Convergence rate (to a local minimum) of gradient descent for a $C^3$ function

328 Views Asked by At

Suppose we have a $f \in C^{3} (U)$ where $U$ is an open subset (not necessarily convex) of $\mathbb R^n$ and for some $x_0 \in U$, the sublevel set $S = \{x: f(x) \le f(x_0)\}$ is compact. Further suppose the set of local minimizers of this function is not empty and every minimizer is locally strict, i.e., for any local minimizer $x^*$, there is an open neighborhood $V \subseteq U$ of $x$, such that $f(y) > f(x)$ for all $y \in V$ and $y \neq x$. Further assume the Hessian of all local minimizers is positive definite.

I am interested to know if we start at $x_0$, the convergence rate of the sequence $\{x_k\}$ generated by gradient descent with exact line search, i.e., \begin{align*} x_{k+1} = x_k - \gamma_k \nabla f(x_k), \qquad \gamma_k = \text{argmin}_{\gamma \ge 0} f(x_k - \gamma \nabla f(x_k) ). \end{align*} We only consider this as a thought experiment and so we assume in every iteration, the subproblem can be perfectly solved. This is a discussion here on the conditions to guarantee convergence for a differentiable convex function. I am putting stronger conditions and interested to know the convergence rate.

First, on the compact set $S$, $\|\cdot\| \circ \nabla^2 f: U \to \mathbb R$ is continuous and achieves maximum, so the gradient is Lipschitz.
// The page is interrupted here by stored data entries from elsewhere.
Calculated properties

PET-OMat-S (machine-learned potential) run on Al2BGa3N6 (P3m1, no. 156) finished: Voigt–Reuss–Hill shear modulus = 128.0 GPa, isotropic Young's modulus in the Voigt–Reuss–Hill (VRH) scheme = 315.1 GPa, elastic modulus C11 = 396.8 GPa, elastic modulus C12 = 112.3 GPa, elastic modulus C13 = 78.35 GPa, elastic modulus C33 = 427.5 GPa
Calculations on tetragonal ZrPd5Ga intermetallic [P4/mmm, no. 123] (-1% uniaxial strain parallel to [001]) with r²SCAN yield a unit cell dimension a of 4.034 angstrom, a lattice parameter c of 6.907 angstrom, a D_calc of 10.24 g/cc, a mean NN distance of 2.598 angstrom, a shortest bond length from Ga to its first coordination sphere of 2.514 angstrom and a distance from gallium to the furthest atom in its first coordination sphere of 2.514 angstrom.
Simulation summary

Crystal & Space group & System & Theory & Remark & Formation energy [eV/atom] & observed \\
\hline
α-PbO2-type SnO2 & Pbcn & - & PBEsol & - & -1.76 & SnO2 (tetragonal, P42/mnm): formation enthalpy -580.7 kJ/mol, or -2.006 eV/atom (298 K) \\
Pt2Sn3 & P63/mmc & - & PBEsol & - & -0.54 & - \\
BiSbSTe2 & R3m & - & SevenNet-0+D3(BJ) (machine-learned potential) & - & -0.26 & - \\
ScBiSe2Te & R3m & - & r2SCAN+rVV10 & doubtful: it includes the strain energy of another functional's geometry & -1.10 & - \\
ordered In0.2Al0.8N & R-3m & - & SevenNet-l3i5 (machine-learned potential) & - & -0.85 & - \\
Y2HfTiO7 & Cm & - & r²SCAN & doubtful: it includes the strain energy of another functional's geometry & -3.75 & - \\
ordered Ge1.5Sn1.5N4 & Pm & - & PBEsol & doubtful & 0.09 & - \\
rutile-type SiO2 & - & - & LDA & doubtful: it includes the strain energy of another functional's geometry & -3.14 & formation enthalpy -874.4 kJ/mol, or -3.0207 eV/atom (stishovite, 298 K) \\
ordered Sn2Ge0.5Si0.5O4 & P3m1 & - & MACE-MPA-0 (machine-learned potential) & - & -1.59 & - \\
MgAl2H8 & P-3m1 & - & rev-vdW-DF2 & - & -0.07 & formation enthalpy -23.1 kcal/mol \\
Hf2ZrS2Se4 & Cm & - & LDA & doubtful: it includes the strain energy of another functional's geometry & -1.51 & - \\
ordered W0.25Mo0.75S1.5Se0.5 & P-6m2 & - & PET-OMat-S+D3(BJ) (machine-learned potential) & - & -0.89 & - \\
Al2Se2Te & R-3m & - & PBE+D3 & - & -0.66 & - \\
BiRuFe2O6 & R3 & - & PBEsol & - & -1.18 & - \\
NiMo2 & I4/mmm & - & PET-OMat-S (machine-learned potential) & - & 0.21 & - \\
YIn2AlN4 & Pm & - & PET-OMAD-S (machine-learned potential) & - & -0.72 & - \\
Li2Co3VO8 & R-3m & - & PW91 & doubtful: it includes the strain energy of another functional's geometry & -1.64 & - \\
CsCl-type TiCu & - & - & revTPSS & doubtful: it includes the strain energy of another functional's geometry & -0.05 & TiCu (P4/nmm): formation enthalpy -22.2 kJ/mol, or -0.115 eV/atom (powder, calorimetry) \\
TiBiFe2O6 & R3 & - & PBE & - & -1.67 & - \\
CdZnS2 & P-4m2 & - & r²SCAN & - & -0.89 & - \\
ordered InSe0.5S0.5 & Pm & Pm ordered phase, 50% dissimilar pairs & PBE+D3(BJ) & - & -0.53 & - \\
In2PSb & P3m1 & - & PET-OMAD-S (machine-learned potential) & - & -0.08 & - \\
Li2Ni2SeO6 & C2/m & - & PBE+U & - & -1.56 & - \\
TaCu & P-6m2 & - & PBEsol & - & 0.26 & - \\
CaMnZn & P4/nmm & - & PET-OMat-S (machine-learned potential) & - & 0.03 & - \\
K10N3Cl & P-6m2 & - & revPBE+D3(BJ) & doubtful: it includes the strain energy of another functional's geometry & 0.14 & - \\
Ba2CaV2O8 & R-3m & - & PBE+U & - & -2.99 & - \\
CuO & P6_3mc & - & r²SCAN & doubtful: it includes the strain energy of another functional's geometry & -0.55 & CuO (C2/c): formation enthalpy -155 kJ/mol (298 K, rounded value given as exercise data) \\
BaPtSb & P-6m2 & - & PBEsol & - & -0.91 & - \\
SrAl2NbO6 & P4/mmm & - & LDA & doubtful: it includes the strain energy of another functional's geometry & -3.04 & - \\
InGa2Sb3 & P3m1 & - & PBEsol & - & -0.09 & - \\
ordered Sc0.5Al0.5N & C2/m & - & r²SCAN & doubtful: it includes the strain energy of another functional's geometry & -1.74 & - \\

Simulation summary

Task: estimate the PBE result for orthorhombic TaNbGa<sub>6</sub> (110) (Cmme) (9.2 Å thin film).
Answer: work function 4.25 eV

Task: estimate the PBEsol result for orthorhombic PbHfS<sub>3</sub> (010) (Pnma) (7.6 Å thin film).
Answer: electron affinity 4.49 eV

Task: estimate the PBE+D3(BJ) result for the (110) surface of zinc-blende AlAs (F-43m) (4.1 Å film).
Answer: surface energy 0.80 J/m2

Task: estimate the PBEsol result for an ultrathin sheet of Ta<sub>2</sub>Sn<sub>2</sub>Se<sub>7</sub>S.
Answer: calculated band gap 0.00 eV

First-principles data

r2SCAN gives glassy Si40B8C52 (2.400 g/cm3) (remark: a learned potential made the glass) a DC dielectric constant of 10.6. r2SCAN predicts that amorphous Hf71Si16Zr13 oxide (remark: a learned potential made the glass) has a DC dielectric constant of 15.0.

- Nb2TiHf3N6 (space group C2/m): r2SCAN meta-GGA shortest distance from Hf to its first shell of neighbours 2.157 Å, longest distance from Hf to its first shell of neighbours 2.235 Å
- InAlPAs (space group R3m), +0.8% biaxial strain in the (11-20) plane: r2SCAN meta-GGA mean electron mass 0.10 electron masses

First-principles data

GaMn$_{5}$B$_{2}$ (space group No. 140), (001) slab
functional: r²SCAN
work function Φ: 4.31 eV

By results from convex optimization, the convergence rate should be at least $\frac{1}{k}$. Secondly, suppose $x_k \to x^*$ (might need to take a subsequence, but I think my assumptions should be enough to guarantee convergence) and by assumption every minimizer has the property $\nabla^2 f(x^*) \succ 0$. Let $F = \lambda_1 \circ \nabla^2 f$ where $\lambda_1$ is the function taking the smallest eigenvalue of a symmetric matrix. $F$ should be continuous and so there must be a neighborhood $W$ of $x^*$ s.t., $F(y) > \delta > 0$ for all $y \in W$. Then it seems like the restriction $f|_W$ should be convex and indeed strongly convex, and gradient descent should converge linearly in $W$.

Is my argument correct above? And is there more we can say about the convergence of sequence $\{x_k\}$ before it entering the open set $W$?